|
|
|
|
|
by Tainnor
2150 days ago
|
|
Automatic subtitles for videos in a different language are basically a joke currently. I agree that we're progressing fast, but fully automated machine translation is IMHO still lightyears away (if at all feasible). And to automate subtitle generation in a foreign language, you first need to have speech to text, which is also still error-prone, so now you have two sources of errors. We're seeing the uncanny valley problem: By now, things like machine translation are so good for simple use cases, that they're being aggressively pushed, and at first it may even appear correct / as if it was done by a human, but then suddenly the translation becomes nonsensical and weird. Even for the well-received deepl, it's still surprisingly easy to give it some text that it really struggles with.

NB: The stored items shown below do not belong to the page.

Relaxed surfaces of BaAuC6 (Immm)

Miller indices refer to the conventional cell with roughly a = 4.9 Å, b = 8.6 Å, c = 47.4 Å. A slab's termination, or an adsorbate's site, needn't be the most stable one. Unless it was free, the lattice is the bulk crystal's, which may come from another functional.

A (125) slab (32 Au, 32 Ba and 192 C atoms), relaxed in r2SCAN+rVV10 with the first 95 atoms held:
256
Lattice="13.0642 0 0 2.8062 24.6806 0 0 0 28.0061" pbc="T T F"
C 11.649 2.412 11.956
C 5.123 2.523 12.004
C 6.989 7.657 12.069
C 13.522 7.852 12.136
C 3.727 2.386 12.244
C 10.25 2.39 12.234
C 2.33 12.985 12.206
C 8.853 13.102 12.238
C 5.591 7.637 12.348
Au 11.19 22.185 12.253
C 12.122 7.742 12.382
Ba 13.993 24.145 12.366
Ba 13.055 4.907 12.541
C 13.993 12.909 12.467
C 7.452 13.034 12.499
Au 2.795 17.819 12.456
Ba 5.594 19.919 12.612
C 0.929 2.123 12.724
Ba 8.39 10.25 12.682
C 7.452 2.248 12.756
C 9.323 7.415 12.841
Au 8.392 22.018 12.767
C 2.79 7.519 12.876
Ba 10.258 15.692 12.858
C 12.592 2.055 12.986
C 6.051 2.172 13.018
C 4.653 12.77 12.98
C 11.195 12.767 12.99
Au 13.061 17.652 12.971
C 7.923 7.304 13.088
C 1.391 7.499 13.155
C 3.258 12.634 13.219
C 9.796 12.745 13.268
C 9.782 1.883 13.482
C 3.259 1.995 13.528
C 5.123 7.129 13.595
C 8.381 1.775 13.729
C 11.654 7.323 13.663
C 13.523 12.455 13.735
C 1.858 1.893 13.781
C 6.984 12.572 13.766
Au 2.795 21.664 13.789
C 3.722 7.063 13.858
C 10.255 7.166 13.895
Ba 5.594 23.658 13.907
C 5.586 12.418 13.998
C 12.127 12.414 14.008
Au 7.455 17.302 13.981
Ba 10.258 19.39 14.139
C 5.582 1.685 14.269
C 12.124 1.681 14.28
Au 13.061 21.477 14.296
C 7.454 6.932 14.383
C 0.923 7.036 14.42
Ba 1.858 15.121 14.37
C 10.725 1.526 14.512
C 4.187 1.643 14.542
C 2.787 12.206 14.496
C 9.328 12.324 14.548
Au 4.657 17.115 14.489
C 6.056 6.775 14.614
C 12.587 6.97 14.682
C 1.387 12.104 14.749
C 7.928 12.215 14.796
C 7.913 1.354 15.01
C 1.388 1.465 15.058
C 3.254 6.599 15.123
C 9.787 6.794 15.19
C 6.515 1.332 15.288
C 13.056 1.328 15.298
C 11.658 11.927 15.26
C 5.118 12.043 15.292
Au 7.455 21.127 15.307
C 1.856 6.579 15.402
C 8.386 6.683 15.436
Ba 10.258 23.087 15.42
C 10.258 11.851 15.521
Au 12.124 16.761 15.51
Ba 9.319 3.849 15.595
C 3.717 11.976 15.554
Ba 4.655 9.192 15.736
Ba 14.922 18.86 15.666
C 10.258 1.065 15.778
C 3.716 1.19 15.81
Au 4.657 20.96 15.821
C 5.588 6.357 15.895
C 12.119 6.461 15.93
Ba 6.523 14.634 15.912
C 8.857 0.997 16.04
C 7.459 11.709 16.044
C 13.982 11.712 16.034
Au 9.326 16.594 16.025
C 2.316 1.113 16.072
C 4.187 6.246 16.142
C 10.72 6.441 16.209
Ba 3.287 6.145 7.504
Ba 8.82 17.124 7.836
C 1.761 8.556 8.282
Au 7.27 23.476 8.324
C 12.98 4.072 8.368
C 7.273 15.043 8.4
Ba 4.618 21.335 8.414
C 8.297 9.258 8.534
C 11.775 3.913 8.635
C 6.437 4.193 8.552
C 13.617 8.907 8.579
C 5.193 4.15 8.653
C 7.104 8.967 8.666
Ba 12.315 11.459 8.659
C 3.714 14.628 8.669
C 10.025 14.927 8.651
Au 12.111 19.765 8.719
C 2.474 14.532 8.829
C 4.193 8.325 8.894
C 8.637 14.587 8.91
C 2.359 3.899 9.004
C 8.923 3.853 8.998
C 0.999 3.691 9.227
C 2.835 8.425 9.233
C 10.749 9.301 9.207
C 6.294 14.297 9.191
C 12.514 14.433 9.224
Ba 1.913 0.698 9.303
C 7.573 3.794 9.271
Au 14.98 23.152 9.297
C 9.395 9 9.389
C 4.833 14.195 9.389
Ba 13.717 16.821 9.389
C 11.079 14.321 9.476
Au 6.545 19.025 9.518
Au 12.238 22.709 9.71
C 11.154 3.356 9.756
C 4.63 3.51 9.807
C 6.48 8.4 9.786
Ba 9.257 20.927 9.768
C 13.049 8.684 9.869
C 9.765 3.326 9.992
C 3.237 3.398 10.012
C 5.08 8.224 9.986
C 8.379 13.751 10.019
C 1.818 13.96 9.956
Au 3.706 18.731 10.003
C 11.633 8.73 10.15
C 7.008 13.615 10.229
C 13.446 13.898 10.181
C 0.463 3.017 10.433
C 7.001 3.216 10.521
C 2.324 8.241 10.577
C 8.867 8.28 10.56
C 12.125 2.865 10.676
C 4.232 13.61 10.653
C 10.712 13.596 10.689
Ba 6.623 0.077 10.767
C 5.598 3.08 10.763
C 7.457 8.081 10.779
C 13.991 8.255 10.854
C 2.804 13.525 10.928
Au 6.509 22.79 10.89
C 9.336 13.412 10.956
Au 11.175 18.398 11.02
C 2.79 2.808 11.246
C 9.311 2.8 11.235
Ba 5.701 16.25 11.223
Ba 14.058 20.399 11.242
C 4.646 7.944 11.317
Au 3.77 22.657 11.338
C 11.185 8.12 11.368
C 1.402 2.633 11.466
C 7.925 2.758 11.504
C 6.505 13.228 11.461
C 13.053 13.334 11.465
Au 8.424 18.171 11.456
C 3.256 7.914 11.594
C 9.795 7.909 11.578
C 5.111 13.193 11.702
C 11.66 13.214 11.706
C 12.587 11.51 16.252
C 6.071 11.743 16.312
C 6.048 0.915 16.567
C 12.587 0.88 16.571
C 1.387 6.068 16.648
C 7.913 6.184 16.698
C 9.758 11.204 16.743
C 4.658 0.829 16.815
C 11.188 0.757 16.829
C 3.236 11.544 16.812
C 6.528 5.953 16.894
C 13.061 6.027 16.914
Au 3.678 16.208 16.949
Au 12.127 20.696 16.876
Ba 15.023 22.521 16.888
C 8.344 11.096 17.003
C 1.862 11.269 17.019
Ba 6.477 18.374 17.102
Au 9.314 20.355 17.168
C 1.849 0.614 17.331
C 8.386 0.647 17.335
C 3.718 5.654 17.36
C 12.144 10.801 17.438
Ba 11.083 14.012 17.424
Au 14.011 16.027 17.369
C 10.245 5.956 17.477
C 5.588 11.244 17.527
C 0.449 0.502 17.587
C 6.983 0.581 17.595
C 2.311 5.55 17.602
C 10.709 10.6 17.634
C 8.834 5.776 17.706
C 4.194 11.146 17.761
C 10.728 0.256 18.085
C 4.22 0.399 18.108
C 6.087 5.25 18.059
C 7.803 10.262 18.091
C 1.522 10.42 18.147
C 12.616 5.531 18.179
C 2.821 0.241 18.306
C 4.683 5.139 18.263
C 6.283 10.226 18.268
C 13.135 10.231 18.319
Au 3.808 20.103 18.304
C 9.306 0.27 18.353
C 11.216 5.483 18.407
Au 8.375 15.836 18.494
C 3.938 10.027 18.629
Ba 11.256 17.979 18.636
C 10.101 9.764 18.709
Au 14.13 19.932 18.706
C 1.753 4.962 18.833
C 8.31 4.988 18.835
Au 5.639 15.515 18.813
C 15.769 24.586 18.827
C 6.489 0.209 18.9
C 5.26 9.397 18.884
C 8.723 9.574 18.886
C 2.54 9.681 18.866
Ba 2.781 13.633 18.855
C 6.963 4.658 18.994
Ba 6.976 22.204 18.963
C 14.404 24.397 19.068
C 5.105 0.087 19.164
C 13.47 5.033 19.181
C 12.529 9.408 19.328
C 4.101 4.515 19.403
C 11.263 9.31 19.363
C 10.596 4.857 19.492
C 5.051 24.324 19.459
C 2.859 4.527 19.606
C 3.816 24.178 19.596
C 8.778 0.104 19.659
C 9.397 4.615 19.679
Au 12.928 15.093 19.755
Au 9.995 20.83 19.786
C 7.481 0.206 19.953
Ba 1.484 7.512 20.176
Ba 12.737 22.541 20.391
Ba 5.984 2.51 20.539

A (121) slab (32 Au, 32 Ba and 192 C atoms), relaxed in r2SCAN+rVV10 with the first 91 atoms held:
256
Lattice="13.0642 0 0 -4.6644 23.3763 0 0 0 28.6985" pbc="T T F"
C 11.659 6.53 12.033
C 5.136 6.65 12.049
C 1.4 16.615 12.195
C 7.938 16.735 12.213
Au 2.798 21.272 12.249
C 10.258 6.49 12.3
C 3.735 6.617 12.319
Ba 6.532 14.174 12.299
C 5.131 11.511 12.384
C -1.4 11.717 12.398
Au 7.463 1.955 12.531
C 3.733 11.564 12.659
C 10.264 11.674 12.665
C -1.4 16.577 12.74
C 5.126 16.698 12.738
Ba 0 19.317 12.656
C 7.46 6.544 12.845
C 0.937 6.543 12.856
Ba 0 23.265 12.929
C -2.795 16.609 13.014
C 3.728 16.61 13.003
C -0.462 6.455 13.12
C 6.064 6.576 13.119
Ba 4.664 3.836 13.203
C 7.465 11.479 13.193
C 0.932 11.588 13.199
Au -2.798 21.197 13.328
C 6.065 11.436 13.46
C -0.467 11.642 13.474
C 0.929 16.536 13.539
Au 1.866 1.881 13.609
C 9.791 6.418 13.646
Ba 11.197 8.979 13.559
C 7.47 16.663 13.559
C 3.265 6.538 13.664
C -0.471 16.503 13.81
C 6.07 16.623 13.826
C 1.869 6.469 13.931
C 8.392 6.469 13.92
Au 7.468 21.171 13.868
C 3.264 11.399 13.996
C 9.796 11.605 14.011
Au 12.132 1.833 14.148
C 1.864 11.404 14.266
C 8.397 11.514 14.275
C -3.264 16.466 14.349
C 3.259 16.587 14.35
Ba 4.664 19.249 14.271
C -0.93 6.34 14.463
C 5.594 6.469 14.462
Ba 4.664 23.153 14.541
C 8.4 16.461 14.621
C 1.859 16.59 14.62
C 10.734 6.343 14.733
C 4.193 6.464 14.734
Ba 9.329 3.681 14.812
C 5.596 11.416 14.807
C -0.935 11.525 14.816
Au 1.861 21.097 14.935
C 4.198 11.325 15.072
C 10.729 11.53 15.087
Au 6.525 1.759 15.215
C -0.94 16.461 15.152
C 5.601 16.46 15.163
C 7.924 6.307 15.257
C 1.4 6.426 15.273
C -2.336 16.392 15.419
C 4.203 16.511 15.437
C 6.523 6.266 15.524
C 0 6.394 15.544
Ba 2.797 13.95 15.524
Au -0.937 21.049 15.474
C 1.396 11.287 15.609
C 7.929 11.493 15.622
Au 3.728 1.732 15.755
C -0.003 11.341 15.883
C 6.528 11.451 15.89
Ba -3.735 19.093 15.88
C 7.929 16.354 15.964
C 1.391 16.475 15.963
C 3.724 6.32 16.069
C 10.266 6.32 16.08
C -0.008 16.386 16.227
C 6.534 16.385 16.238
Ba -3.735 23.041 16.154
C 8.867 6.231 16.345
C 2.329 6.352 16.343
Ba 0.929 3.613 16.427
C 3.73 11.255 16.418
C 10.261 11.365 16.424
Au 6.53 20.974 16.552
Ba 1.898 9.329 7.453
Ba -2.388 14.03 7.66
C 4.129 16.757 8.038
C -0.062 7.174 8.115
C 6.436 6.654 8.187
C 2.899 16.678 8.237
C 5.197 6.675 8.347
C -1.266 6.991 8.426
C -3.019 16.442 8.411
Ba 3.75 0.044 8.455
Ba 3.397 4.369 8.494
C -0.07 11.217 8.463
C 6.459 11.963 8.542
C 6.641 16.793 8.607
C -1.286 11.517 8.725
C 5.251 11.774 8.73
C -0.267 16.332 8.67
Au -3.934 22.293 8.719
C 8.916 6.696 8.753
C 2.357 6.947 8.786
Au 0.973 1.87 8.912
C 5.266 16.74 8.909
C 7.558 6.699 9.038
C 0.992 6.929 9.078
C 8.932 12.131 9.136
C -1.639 16.571 9.057
Au 6.414 21.663 9.127
C 2.351 11.304 9.153
Au 11.269 1.925 9.429
C 0.99 11.376 9.443
C 7.57 11.957 9.411
Ba 3.768 19.41 9.395
C 2.209 16.592 9.469
C 9.075 16.642 9.474
C 11.168 6.812 9.648
C 4.63 6.787 9.653
C 0.766 16.535 9.696
C 7.562 16.687 9.668
Ba 8.57 4.016 9.812
C 9.772 6.728 9.873
C 3.241 6.857 9.895
Ba 8.445 0.069 10.016
C 4.636 11.597 9.982
C -1.872 11.72 9.994
Au 0.998 21.451 10.142
C 3.236 11.489 10.227
C 9.787 11.885 10.23
Au 5.67 2.193 10.278
C 4.668 16.684 10.27
C 6.999 6.681 10.418
C 0.466 6.792 10.432
C -1.879 16.804 10.432
Ba 8.543 19.436 10.393
C 3.224 16.636 10.538
C 5.604 6.697 10.698
C -0.927 6.752 10.7
C -3.249 16.805 10.689
Au -1.82 21.442 10.723
C 0.472 11.566 10.784
C 7.022 11.666 10.756
Au 2.914 2.133 10.983
C 5.607 11.564 11.026
C -0.924 11.668 11.05
C 0.449 16.616 11.106
C 7.043 16.755 11.066
C 9.319 6.634 11.229
C 2.793 6.694 11.248
C -0.923 16.687 11.427
C 5.615 16.773 11.354
Ba -0.016 3.883 11.488
C 7.926 6.626 11.497
C 1.404 6.672 11.514
Ba 8.333 23.33 11.545
C 2.791 11.567 11.582
C 9.331 11.721 11.581
C 7.941 11.6 11.841
Au 5.592 21.194 11.782
C 1.401 11.591 11.854
C 2.792 16.649 11.917
C 9.325 16.733 11.98
Au 10.232 2.034 12.078
C 2.328 11.189 16.678
C 8.861 11.348 16.685
Au 11.14 1.783 16.796
C -2.792 16.3 16.768
C 3.739 16.537 16.792
C 6.061 6.209 16.869
C -0.472 6.336 16.895
C 8.867 16.264 17.014
Au 3.761 21.024 17.033
C 4.67 6.247 17.135
C 2.337 16.485 17.068
C 11.196 6.265 17.161
C -0.471 11.224 17.232
C 6.065 11.217 17.217
Au 8.391 1.73 17.345
C 4.675 11.125 17.479
C -1.869 11.22 17.498
Ba 0.942 22.995 17.475
C -0.478 16.419 17.62
C 6.057 16.41 17.556
C 8.391 6.16 17.676
C 1.864 6.3 17.7
Ba 1.004 19.182 17.71
C 6.995 6.177 17.945
C -1.915 16.409 17.884
C 4.689 16.562 17.856
C 0.457 6.29 17.976
C 1.863 11.041 18.026
C 8.386 11.087 18.003
Au -1.853 20.883 18.108
C 6.992 10.971 18.262
C 0.455 11.053 18.304
C 8.369 16.379 18.299
Au 2.744 1.458 18.405
C 4.236 6.237 18.497
C 10.737 6.166 18.514
C 1.938 16.54 18.467
Au 8.481 20.922 18.509
Ba 5.485 3.435 18.56
C 7.004 16.483 18.561
C 2.838 6.226 18.742
C 0.473 16.449 18.718
Au -0.016 1.538 18.824
C 9.309 6.094 18.759
C 4.234 10.801 18.794
C 10.738 10.994 18.843
C 2.836 10.82 19.042
C 9.325 10.907 19.055
Ba 5.679 22.783 19.08
C 4.329 16.886 19.205
C -0.086 6.177 19.338
C 6.508 6.27 19.306
C -2.457 16.637 19.261
C 6.478 10.519 19.546
C 9.105 16.77 19.46
C 2.876 16.914 19.471
C 11.617 6.106 19.63
C 5.127 6.26 19.586
Ba -1.162 13.782 19.558
C -0.094 10.829 19.656
Au 2.773 21.382 19.71
C 5.119 10.432 19.816
Au 7.551 1.082 19.923
Ba 10.246 3.631 19.881
C 6.769 17.01 19.862
C 2.232 6.194 20.008
C -1.461 10.784 19.951
C -0.125 16.383 20.024
C 8.797 6.079 20.105
Au 0.019 21.131 20.137
Au 4.746 0.703 20.22
C 1.013 6.162 20.227
C -1.429 16.679 20.245
C 5.384 17.252 20.196
C 8.763 10.466 20.272
C 2.223 10.619 20.287
C 7.507 6.383 20.365
C 8.156 17.269 20.45
C 7.534 10.114 20.469
C 1.009 10.654 20.533
Ba -2.897 19.036 20.846
Ba 10.151 8.228 20.921
Ba 5.455 8.244 21.34
Ba 3.388 18.576 21.393

A (103) slab (24 Au, 24 Ba and 144 C atoms), relaxed in r2SCAN+rVV10 with the first 89 atoms held:
192
Lattice="8.5484 0 0 -4.2742 24.4692 0 0 0 31.6132" pbc="T T F"
C -0.709 12.489 12.608
C 0.709 12.489 12.608
C 3.553 12.604 12.643
C 4.995 12.604 12.643
Au -2.844 17.305 12.84
Au 2.844 17.305 12.84
C 1.432 1.835 13.108
C 2.857 1.835 13.108
C 5.692 1.835 13.108
C 7.117 1.835 13.108
C 3.561 6.901 13.421
C 4.987 6.901 13.421
C -0.713 7.098 13.484
C 0.713 7.098 13.484
Ba 0 19.234 13.453
C -1.417 12.164 13.798
C 1.417 12.164 13.798
C 2.843 12.164 13.798
C 5.706 12.164 13.798
Au -2.844 21.163 14.066
Au 2.844 21.163 14.066
C 0.721 1.395 14.263
C 7.828 1.395 14.263
C 3.565 1.51 14.298
C 4.984 1.51 14.298
C 2.848 6.55 14.606
C 5.7 6.55 14.606
C 1.424 6.655 14.639
C 7.124 6.655 14.639
Ba 4.274 14.757 14.622
Ba 0 23.006 14.651
C -0.709 11.742 14.957
C 0.709 11.742 14.957
C 3.553 11.857 14.995
C 4.995 11.857 14.995
Au -1.422 16.547 15.191
Au 1.422 16.547 15.191
C 1.434 1 15.434
C 7.115 1 15.434
Ba 4.274 9.053 15.401
C 2.854 1.122 15.473
C 5.694 1.122 15.473
C 3.561 6.153 15.776
C 4.987 6.153 15.776
C -0.713 6.35 15.837
C 0.713 6.35 15.837
Ba 4.274 18.486 15.807
C -1.42 11.381 16.141
C 1.42 11.381 16.141
Ba 0 3.45 16.212
C 2.841 11.503 16.179
C 5.708 11.503 16.179
Au -1.422 20.425 16.423
Au 1.422 20.425 16.423
C 0.721 0.646 16.618
C 7.828 0.646 16.618
C 3.565 0.761 16.656
C 4.984 0.761 16.656
C 2.85 5.849 16.974
C 5.698 5.849 16.974
C 1.426 5.953 17.007
C 7.123 5.953 17.007
Ba 0 13.967 16.962
Ba 4.274 22.216 16.992
C -0.709 10.993 17.315
C 0.709 10.993 17.315
C 3.553 11.109 17.35
C 4.995 11.109 17.35
Au 2.844 15.809 17.548
Au 5.704 15.809 17.548
C 1.432 0.339 17.815
C 2.857 0.339 17.815
C 5.692 0.339 17.815
C 7.117 0.339 17.815
C 3.561 5.406 18.129
C 4.987 5.406 18.129
C -0.713 5.602 18.192
C 0.713 5.602 18.192
Ba 0 17.738 18.16
C -1.417 10.668 18.506
C 1.417 10.668 18.506
C 2.843 10.668 18.506
C 5.706 10.668 18.506
Au -2.844 19.667 18.773
Au 2.844 19.667 18.773
C 3.565 0.014 19.006
C 4.984 0.014 19.006
C -3.553 24.368 18.971
C 3.553 24.368 18.971
C 3.625 13.969 7.941
C 4.923 13.969 7.941
C -0.631 13.922 7.971
C 0.631 13.922 7.971
Ba 4.274 10.63 8.707
C -1.437 13.572 9.062
C 1.437 13.572 9.062
C 2.841 13.582 9.067
C 5.707 13.582 9.067
C -0.617 9.521 9.359
C 0.617 9.521 9.359
Au -2.889 22.67 9.606
Au 2.889 22.67 9.606
Ba 4.274 16.214 9.789
Ba 4.274 0.095 9.858
C -0.709 13.186 10.24
C 0.709 13.186 10.24
C -1.518 8.884 10.264
C 1.518 8.884 10.264
C 2.897 8.9 10.253
C 5.652 8.9 10.253
C 3.561 13.266 10.271
C 4.987 13.266 10.271
Au -1.407 18.078 10.555
Au 1.407 18.078 10.555
C 2.815 2.455 10.745
C 5.734 2.455 10.745
Ba 0 4.879 10.714
C 1.491 2.612 10.765
C 7.058 2.612 10.765
Ba 4.274 20.028 11.241
C -0.716 8.208 11.287
C 0.716 8.208 11.287
C 3.55 8.178 11.278
C 4.998 8.178 11.278
C -1.421 12.863 11.435
C 1.421 12.863 11.435
C 2.842 12.943 11.466
C 5.707 12.943 11.466
Au -1.38 21.979 11.818
Au 1.38 21.979 11.818
C 3.568 2.182 11.924
C 4.981 2.182 11.924
C 0.723 2.277 11.936
C 7.825 2.277 11.936
Ba 0 15.517 12.174
Ba 4.274 23.757 12.248
C 2.853 7.526 12.329
C 5.696 7.526 12.329
C 1.428 7.582 12.349
C 7.12 7.582 12.349
C 2.846 4.922 19.264
C 5.702 4.922 19.264
C 1.422 4.979 19.285
C 7.127 4.979 19.285
Ba 0 21.497 19.405
Ba 4.274 13.144 19.548
C 3.55 10.205 19.667
C 4.999 10.205 19.667
C -0.708 10.28 19.678
C 0.708 10.28 19.678
Au -1.397 14.958 19.818
Au 1.397 14.958 19.818
C -2.842 24.025 20.146
C 2.842 24.025 20.146
C -1.421 24.108 20.178
C 1.421 24.108 20.178
C -0.724 4.33 20.338
C 0.724 4.33 20.338
C 3.558 4.298 20.327
C 4.99 4.298 20.327
Ba 4.274 16.983 20.331
C 2.791 9.883 20.847
C 5.757 9.883 20.847
Ba 4.274 7.622 20.904
C -1.457 10.014 20.864
C 1.457 10.014 20.864
Au -1.461 18.869 21.061
Au 1.461 18.869 21.061
C -3.562 23.702 21.342
C 3.562 23.702 21.342
C 1.377 3.609 21.364
C 2.756 3.624 21.352
C 5.793 3.624 21.352
C 7.171 3.609 21.364
C -0.709 23.782 21.373
C 0.709 23.782 21.373
Ba 0 12.187 21.82
Ba 4.274 20.746 21.859
Au 2.854 14.507 22.208
Au 5.694 14.507 22.208
C 3.657 2.988 22.258
C 4.891 2.988 22.258
Ba 0 16.378 22.486
C -2.842 23.383 22.546
C -1.437 23.389 22.549
C 1.437 23.389 22.549
C 2.842 23.383 22.546
Ba 0 1.866 22.892
C -0.631 23.028 23.638
C 0.631 23.028 23.638
C -3.624 22.99 23.672
C 3.624 22.99 23.672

Incidentally, I remember attending a lecture about 12 years ago by the then new professor of NLP who was talking about his success with using machine aided human translation of subtitles from Swedish into Norwegian. Granted, a lot may have improved in 12 years, but it still struck me as impressive that even in languages that closely related, the best they could hope for in a research project was machine aided translation. |
|
Even with human-translated texts it's usually noticeable when the translator didn't understand the subject. To make sense of the translated text you then have to try to reverse-engineer the translator's mapping to figure out what the text would have said in the original.
Much like how you can't properly parse HTML using only regular expressions and string substitution, you can't truly translate human languages without understanding. You have to parse the input language, process the meaning of what was said and finally serialize to the target language.